Summary:

  • European stocks keep on declining, the SP500 futures point to another bad day on the horizon
  • Oil pares its earlier gains fuelled by the Trump’s cabinet reshuffle
  • USD continues falling, NOK gives back gains as oil resumes losing momentum

The US tariffs seem to be the only game in town today as they have daunted investors from investing in riskier assets. As a result, European equities have opened well below their close on Thursday and they keep falling until now. It’s worth adding that the details of the newly announced tariffs are to be released over the next 15 days. Meanwhile, the DE30 seems to be constantly moving downwards after it failed to break above its important resistance line placed at 12460 points. In the early afternoon losses across European stock markets range from 0.6% (the FTSE in London) to 1.6% (the German DAX).

On the commodity front we had rising oil prices in the morning following the Trump’s cabinet reshuffle but it gave back those gains. Mr Trump informed that John Bolton will be named new National Security Advisor replacing General McMaster (the first revelations leaked out already a week ago). Bolton is going to begin his term in office on 9 April. Why a change at this post matters for oil? It’s pure and simple, Bolton is seen in the eyes of markets as a person opting for the US leaving from the Iran nuclear deal which could result in fresh sanctions on oil exports. After a brief jump in oil prices they parred their gains and right now are trading flat. Elsewhere, grains are losing momentum today being down 1% each at the time of writing. Iron ore and copper are experiencing moods’ deterioration as well going down 1.5% and 0.6% respectively. 

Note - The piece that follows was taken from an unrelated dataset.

Simulation summary

We ran PBEsol on monoclinic NbWMo₂C₂ (P2₁) and found that its electronic density of states near the Fermi level (within about 0.4 eV) is 0.492 states/eV per atom.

As far as the currency market is concerned, the US dollar keeps declining being off its lows though, and the Norwegian krone has joined the losing bandwagon on the back of worse performance of oil prices. In the early afternoon the Australian dollar is the second best currency in the G10 basket giving way to its counterpart from New Zealand.

Observable calmness across digital currencies may be a bit cryptic when global equity markets took a dive on Thursday. It could suggest that cryptocurrencies have become much more resilient to any external shocks, and possibly internal ones as well (just do recall that e.g. the Bitcoin price did barely respond to any theft of virtual money). Having said that, when we refresh our well-known indicator illustrating a count of daily transactions made via Bitcoin one may discover that the trend has been going nowhere lately. After a sluggish rebound since the beginning of March the trend has come back to falls boding not well for the future Bitcoin price.

Focusing on today’s calendar one may notice that market attention should be paid to the Canadian dollar which is going to witness a possibly volatile day. Apart from the Canadian set of releases there will be some prints from the US as well as a weekly update on oil rigs published by Baker Hughes.